A sad piece, this one by the American poet Robert Hayden (1913-1980), and one that speaks to me powerfully of that dislocation between the generations that perhaps always exists, but was particularly acute for those of us who came to adolescence during the nineteen-sixties, when we rejected so much that seemed to us foolish or wrong-headed about our parents’ world – its deference, its intolerance, its unquestioning acceptance of class and racial divisions, its lip-service to a religion whose more demanding precepts it cheerfully ignored, its militaristic preoccupation with shiny black shoes and short haircuts – and then were faced with the problem, as all generations must be, of preserving what had been good about that world and of recognising that for all our differences we had been loved, and that parental love carries responsibilities, which we in our turn must now take on.
Those Winter Sundays
Sundays too my father got up early
and put his clothes on in the blueblack cold,
then with cracked hands that ached
from labor in the weekday weather made
banked fires blaze. No one ever thanked him.

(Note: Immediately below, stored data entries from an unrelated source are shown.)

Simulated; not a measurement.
{"formula": "Cu2SiTe3", "space_group": "Cc", "property": "piezoelectric response", "method": {"name": "r²SCAN+rVV10, from the Berry phases and stresses of strained cells, the Born charges and the vibrations at Γ, at 0 K, with the response to a field in r²SCAN", "program": "dft", "known_error": "In our tests of r²SCAN on three crystals like wurtzite, d₃₃ was 2 to 20% from the measured one, and a soft crystal's coefficients, or those whose electrons' and atoms' parts largely cancel, can be much further off."}, "notes": ["The coefficients are the independent ones of one domain, in Voigt's notation, with x along a and y in the plane of a and b. e is for a held strain, and d for a free crystal. Both change sign in the inverted crystal.", "The remaining notes are on the crystal's structure and ground state.", "The ground state's two gaps alone don't show whether spin–orbit coupling has inverted the bands.", "r²SCAN+rVV10 puts Cu's and Ag's filled d levels too high, so such a compound's gap is typically 0.6 to 1.1 eV too narrow, and can close.", "With spin–orbit coupling a gap in r²SCAN+rVV10 is usually too narrow, unless the bands are inverted, so it needn't be nearer the real one than the gap without."], "caution": "Some of these results are doubtful; see the notes after them.", "structure": {"cell": {"a": 7.191, "b": 12.532, "c": 7.208, "beta": 108.97}, "sites": [["Cu", "4a", 0, 0.0851, 0], ["Cu", "4a", 0.0127, 0.2534, 0.5045], ["Si", "4a", 0.0219, 0.415, 0.0201], ["Te", "4a", 0.3799, 0.084, 0.1345], ["Te", "4a", 0.3858, 0.2481, 0.6329], ["Te", "4a", 0.391, 0.4151, 0.1265]], "relaxed_in": "r²SCAN+rVV10", "starting_structure": "a calculated one from the Materials Project"}, "values": {"largest_longitudinal_e_C_per_m2": 0.24, "largest_longitudinal_d_pC_per_N": 2.9, "largest_shear_d_pC_per_N": 3.9, "size_of_hydrostatic_d_pC_per_N": 0.9, "largest_longitudinal_g_mV_m_per_N": 18.3, "largest_thickness_coupling_k2_percent": 0.3, "largest_shear_thickness_coupling_k2_percent": 0.4, "largest_clamped_film_e31f_C_per_m2": 0.14, "largest_harvesting_figure_GPa": 0.13, "e_C_per_m2": {"e11": -0.02, "e12": 0.08, "e13": -0.02, "e15": -0.04, "e24": -0.03, "e26": 0.08, "e31": -0.04, "e32": -0.06, "e33": 0.24, "e35": -0.01}, "d_pC_per_N": {"d11": -0.3, "d12": 0.8, "d13": -0.4, "d15": -1.2, "d24": -0.5, "d26": 2.4, "d31": -0.8, "d32": -1.2, "d33": 2.9, "d35": -0.6}, "elastic_constants_GPa": {"C11": 110, "C12": 41.5, "C13": 35.5, "C22": 110, "C23": 36.4, "C33": 109, "C44": 24.3, "C55": 23.7, "C66": 32.8, "C15": 9.7, "C25": -9.6, "C35": 0.2, "C46": -8.9}}, "ground_state": {"method": "r²SCAN+rVV10", "program": "dft", "energy_above_hull_meV_per_atom": 21, "magnetic_order": "none"}, "notes_on_the_results": {"notes": ["The longitudinal e is largest in size along (x, y, z) = (−0.04, 0.00, 1.00), at +0.24 C/m². Of that, +0.70 comes from the electrons with the atoms held, and −0.46 from the atoms' shifts.", "A plate's most nearly longitudinal thickness vibration has a coupling k² of up to 0.3%, with the plate's normal along (x, y, z) = (−0.04, 0.00, 1.00). Along it, the static permittivity with the cell held is 17.9, and the stiffness against stretching is 109 GPa. A shear thickness vibration's k² is up to 0.4%, with the normal along (x, y, z) = (−0.36, 0.53, 0.77). Its motion is along (x, y, z) = (0.38, −0.64, 0.67), with an e of 0.15 C/m² in size and a stiffness at zero field of 37.6 GPa. The static permittivity along that normal is 17.0.", "In a film that its substrate holds in the plane, the transverse coefficient e₃₁,f, which is the charge on its faces for a stretch in the plane, is up to 0.14 C/m² in size, with the film's normal along (x, y, z) = (−0.05, 0.00, 1.00). With that normal, e₃₁,f is −0.14 C/m² for a stretch along (x, y, z) = (0.00, 1.00, 0.00), against −0.12 for one across that. Of the −0.14, −0.58 comes from the electrons with the atoms held, and +0.44 from the atoms' shifts. The harvesting figure e₃₁,f²/ε is up to 0.13 GPa, with the normal along (x, y, z) = (−0.04, 0.00, 1.00), where the film's relative permittivity is 17.9.", "In size, the largest longitudinal d is 2.9 pC/N, along (x, y, z) = (−0.08, 0.00, 1.00). The largest voltage coefficient g of a plate with electrodes on its faces, which is d over the free crystal's permittivity, both along its normal, is 18.3 mV m/N, along (x, y, z) = (−0.06, 0.00, 1.00). The largest shear coefficient of any cut is 3.9 pC/N in size, with the field along (x, y, z) = (−0.35, 0.52, 0.78), and the shear in a plane that contains the field. The hydrostatic coefficient, which is the polarisation that an equal pressure on all sides gives, is 0.9 pC/N in size.", "The electrons' and the atoms' parts largely cancel, so e and the figures that follow from it are rough.", "Spin–orbit coupling may invert the bands, and these values, which leave it out, could then be far off.", "The remaining notes are on the crystal's structure and ground state.", "Only estimates put some other structures of this formula higher, so one may still be lower. They rest on stored DFT results in the DFT code's r²SCAN, shifted by a fit to the scale of the DFT code's r²SCAN+rVV10. Only the shift depends on structures that a learned potential relaxed."]}, "run_times": {"this_property": ["r²SCAN+rVV10 finite-difference Γ-point phonons with their ground state (12 atoms, 135 k-points): 18 s on one H100 GPU.", "r²SCAN DFPT permittivity and Born charges with their ground state (12 atoms, 135 k-points, further k-points of its own for the field's response): 14 min on 4 vCPUs (Intel Xeon 6975P-C).", "r²SCAN+rVV10 single point with Berry-phase polarisation, 6 runs (12 atoms, 7×7×7 k-mesh): 1.8 to 3.2 min each on 16 vCPUs, summing to 15 min.", "r²SCAN+rVV10 single point with Berry-phase polarisation, 3 runs (12 atoms, 7×7×7 k-mesh): 15 to 21 s each on one H100 GPU, summing to 58 s.", "Together these used 5.0 vCPU-hours and 75 s of an H100."]}}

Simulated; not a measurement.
{"formula": "CuMgMn4O8", "space_group": "P1", "property": "magnetic ground state among collinear orders", "method": {"name": "r²SCAN+U (U = 1.7 eV on Mn)", "program": "dft", "known_error": "On oxides and halides with a U in our tests, it told rightly whether a magnet has a net moment or is an antiferromagnet in 158 of 184, missed measured ordered moments by 0.3 μB on average, and gave an order to 10 of 11 that really have none. Its competing phases and elements may have used any of our builds. Put on one zero, their energies agreed within 0.13 meV per atom in nine of ten, but about one magnetic run in fifty ended in another state."}, "notes": ["The moments are spins alone, and a site's is that within a sphere whose radius is about 0.4 of its atom's shortest bond.", "A label such as Mn4 counts that element's sites, in the structure's order.", "r²SCAN binds monovalent Cu in oxides too weakly against divalent Cu and the metal, by about 0.1 eV for each Cu atom in our test against measurement. So it makes Cu₂O unstable against CuO and Cu, though the real one is stable.", "With a U, an order of the d orbitals can distort a crystal far more than it really does."], "caution": "Some of these results are doubtful; see the notes after them.", "values": {"magnetic_order": "ferrimagnetic", "kind_of_order_is_decided_in_this_method": true, "net_moment_μB_per_formula_unit": 7.0, "magnetisation_T": 0.54, "site_moments_μB": {"Cu": -0.65, "Mn4": 3.34, "Mn1": 3.93, "Mn3": -3.3, "Mn2": 2.76, "O7": 0.05, "O2": 0.04, "O1": -0.12, "O5": -0.09, "O8": -0.11, "O4": -0.1}, "list_of_orders_from_another_structure_or_filling": [{"order": "Cu opposed to Mn (spins opposed in all of the Cu–Mn pairs at 2.85 Å, none of the Mn–Mn pairs at 2.88 Å, all of the Cu–Mn pairs at 2.91 Å and none of the Mn–Mn pairs at 3.05 Å)", "energy_meV_per_magnetic_atom": -16.8}, {"order": "spins opposed in none of the Cu–Mn pairs at 2.85 Å, none of the Mn–Mn pairs at 2.88 Å, all of the Cu–Mn pairs at 2.91 Å and none of the Mn–Mn pairs at 3.05 Å", "energy_meV_per_magnetic_atom": -9.3}, {"order": "spins opposed in none of the Cu–Mn pairs at 2.85 Å, all of the Mn–Mn pairs at 2.88 Å, none of the Cu–Mn pairs at 2.91 Å and half of the Mn–Mn pairs at 3.05 Å", "energy_meV_per_magnetic_atom": -8.4}, {"order": "the ground state's order (spins opposed in all of the Cu–Mn pairs at 2.85 Å, all of the Mn–Mn pairs at 2.88 Å, all of the Cu–Mn pairs at 2.91 Å and half of the Mn–Mn pairs at 3.05 Å)", "energy_meV_per_magnetic_atom": -3.2}, {"order": "parallel spins", "energy_meV_per_magnetic_atom": 0}]}, "structure": {"cell": {"a": 5.763, "b": 5.767, "c": 6.073, "alpha": 118.2, "beta": 117.16, "gamma": 90.84}, "sites": [["Cu", "1a", 0, 0, 0], ["Mg", "1a", 0.608, 0.363, 0.2258], ["Mn", "1a", 0.3888, 0.6358, 0.7724], ["Mn", "1a", 0.5002, 0.9996, 0.5], ["Mn", "1a", 0.9979, 0.9997, 0.4997], ["Mn", "1a", 0.9997, 0.4976, 0.9997], ["O", "1a", 0.2106, 0.2489, 0.985], ["O", "1a", 0.2469, 0.7738, 0.4957], ["O", "1a", 0.2585, 0.2225, 0.5099], ["O", "1a", 0.2706, 0.7827, 0.0725], ["O", "1a", 0.7265, 0.2183, 0.93], ["O", "1a", 0.7365, 0.7702, 0.4819], ["O", "1a", 0.7481, 0.2255, 0.4967], ["O", "1a", 0.7925, 0.7516, 0.0166]], "relaxed_in": "r²SCAN+U (U = 1.7 eV on Mn)", "starting_structure": "a calculated one from the Materials Project"}, "ground_state": {"method": "r²SCAN+U", "program": "dft", "energy_above_hull_meV_per_atom": 42}, "notes_on_the_results": {"notes": ["By their coarse meshes of k-points, the list's energies can be several meV off.", "The runs in the list of orders had another structure, spin state or filling of the orbitals than the ground state, so their energies don't measure the coupling of its spins.", "The crystal's relaxation began in space group Cm with 14 atoms in the primitive cell, and didn't keep that symmetry.", "Spins are opposed in all of the Mn2–Mn3 pairs at 2.87 Å and in all of the Cu–Mn4 pairs at 2.87 Å.", "This is the lowest state found from 36 collinear starts. The list's distances and energies, per Cu or Mn atom, are from rougher runs with fewer k-points, on the structure to which parallel spins first relaxed. With the two compared states relaxed and with the full k-points, this state lies 35 meV per Cu or Mn atom below parallel spins. The order that is lowest in the list was relaxed too, and ended clearly higher. The list leaves out further states, from −7.6 up.", "This order ends lower than in the list, after a relaxation that strains the crystal by up to 1.3% and shifts atoms by up to 0.15 Å.", "Parallel spins gain 21 meV per Cu or Mn atom by a distortion that changes the crystal's symmetry, to which an opposed order led, and the comparison allows for that.", "The electrons with a U may settle in several states, and this is the lowest that a search found in this cell. The orbitals with a U have less symmetry than the starting structure, and the atoms were free to follow.", "The crystal has moments on Cu, which has no U, and in our tests on such compounds the gap in r²SCAN+U was typically a third of HSE06's."]}}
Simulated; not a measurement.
{"formula": "FeRhSe4", "space_group": "P2_1/c", "property": "relaxed structure and formation energy", "method": {"name": "r²SCAN", "program": "dft", "known_error": "On magnetic metals in our tests, it missed measured formation enthalpies by 0.08 eV per atom and volumes by 2% on average. Its competing phases and elements may have used any of our builds. Put on one zero, their energies agreed within 0.13 meV per atom in nine of ten, but about one magnetic run in fifty ended in another state."}, "notes": ["A learned potential took the relaxation's first steps, and DFT finished it. No distortion of lower symmetry was looked for, except any that an order of spins or orbitals brings, so the crystal may be unstable against one.", "The hull is built from a list of measured and predicted phases of these elements, in the same method. Most of those were relaxed by a learned potential and then loosely by DFT, which in a few left the potential's cell as it was.", "In our tests the cohesive energies of 22 transition metals missed by 0.4 eV per atom on average, and a compound carries its elements' errors in proportion.", "The states at the Fermi level are averaged over about 0.1 eV.", "A label such as Se1 counts that element's sites, in the structure's order.", "Our list of phases has no other structure of this formula, so none was compared.", "Without a U, r²SCAN can turn an insulating sulfide or selenide with moments into a metal, as r²SCAN did GaV₄S₈ in our tests, though most such metals had no gap in HSE06 either.", "r²SCAN can give a metal moments that are too large, or that the real one lacks, and can choose the wrong order."], "structure": {"cell": {"a": 6.081, "b": 6.011, "c": 6.043, "beta": 89.41}, "sites": [["Fe", "2a", 0, 0, 0], ["Rh", "2d", 0.5, 0, 0.5], ["Se", "4e", 0.1196, 0.1191, 0.6186], ["Se", "4e", 0.3783, 0.6197, 0.6218]], "relaxed_in": "r²SCAN", "before_relaxation": {"source": "a calculated one, made by putting other elements into a structure from the Materials Project or the Crystallography Open Database and relaxing it with the learned potential PET-OMat", "space_group": "P2_1/c", "cell": {"a": 5.924, "b": 5.927, "c": 5.927, "beta": 90.27}, "sites": [["Fe", "2a", 0, 0, 0], ["Rh", "2d", 0.5, 0, 0.5], ["Se", "4e", 0.1152, 0.131, 0.6322], ["Se", "4e", 0.3649, 0.6184, 0.6174]]}}, "values": {"formation_energy_eV_per_atom": -0.374, "energy_above_hull_meV_per_atom": 66, "cohesive_energy_eV_per_atom": 3.74, "band_gap_eV": 0.0, "states_at_fermi_level_per_eV_per_atom": 0.25, "unenhanced_sommerfeld_coefficient_mJ_per_K2_per_mol_of_atoms": 0.59, "density_g_per_cm3": 7.14, "volume_Å3_per_atom": 18.4, "magnetic_order": "antiferromagnetic", "kind_of_order_is_decided_in_this_method": true, "net_moment_μB_per_formula_unit": 0.0, "dimensions_of_bonding": 3, "is_polar": false, "nearest_neighbours_Å": {"Se–Se": 2.5, "Fe–Se": 2.51, "Rh–Se": 2.51}, "neighbours": {"Fe": "6 Se (4 at 2.51 and 2 at 2.53 Å) [FeSe₆ octahedron, angles 85 to 95°]", "Rh": "6 Se (4 at 2.51 and 2 at 2.52 Å) [RhSe₆ octahedron, angles 85 to 95°]", "Se1": "1 Se at 2.50 Å, 2 Fe at 2.51 Å and 1 Rh at 2.52 Å", "Se2": "2 Rh at 2.51 Å, 1 Se at 2.53 Å and 1 Fe at 2.53 Å"}, "lowest_mixture_of_other_formulas": [{"formula": "Rh3Se8", "space_group": "R-3", "share_of_atoms": 0.611, "formation_energy_eV_per_atom": -0.457, "structure_is_from": "the Materials Project"}, {"formula": "Fe4Se5", "space_group": "P4/n", "share_of_atoms": 0.375, "formation_energy_eV_per_atom": -0.429, "structure_is_from": "our own calculations"}, {"formula": "Se", "share_of_atoms": 0.014}], "energy_above_that_mixture_meV_per_atom": 66}, "notes_on_the_results": {"notes": ["Through its 6 Se, Fe shares corners with 4 Fe (Fe–Se–Fe 116°) and 8 Rh. Through its 6 Se, Rh shares corners with 8 Fe and 4 Rh (Rh–Se–Rh 116°).", "The formation energy is relative to ferromagnetic bcc Fe, fcc Rh and trigonal Se.", "It has no gap, as the valence and conduction bands overlap, by at least 0.34 eV."]}, "run_times": {"relaxation_and_ground_state": ["r²SCAN single point (12 atoms, 48 k-points, spin-polarised): 17 s on 4 vCPUs (AMD EPYC).", "r²SCAN single point, 32 runs: from 9 s (12 atoms, 250 k-points, light settings) to 1.9 min (24 atoms, 135 k-points, spin-polarised, light settings) on 16 vCPUs (AMD EPYC), summing to 18 min.", "r²SCAN relaxation, 5 runs (spin-polarised): from 31 s (12 atoms, 200 k-points, 6 steps) to 1.8 min (24 atoms, 100 k-points, 6 steps) on 16 vCPUs (AMD EPYC), summing to 5.3 min.", "r²SCAN single point, 4 runs (spin-polarised, light settings): from 4.8 min (24 atoms, 128 k-points) to 9.8 min (12 atoms, 250 k-points) on 16 vCPUs (AMD EPYC), summing to 33 min.", "r²SCAN single point with band energies, 3 runs (12 atoms, 392 k-points, spin-polarised): from 45 s (bands at 37 k-points) to 82 s (bands at 482 k-points) on 16 vCPUs (AMD EPYC), summing to 2.9 min.", "Together these used 16 vCPU-hours."]}}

I’d wake and hear the cold splintering, breaking.
When the rooms were warm he’d call,
And slowly I would rise and dress,
fearing the chronic angers of that house.
Speaking indifferently to him,
who had driven out the cold
and polished my good shoes as well.
What did I know, what did I know
of love’s austere and lonely offices?
Robert Hayden
Our parents never said they loved us. I learned this poem by heart about eight years ago because it reminded me so much of my own father.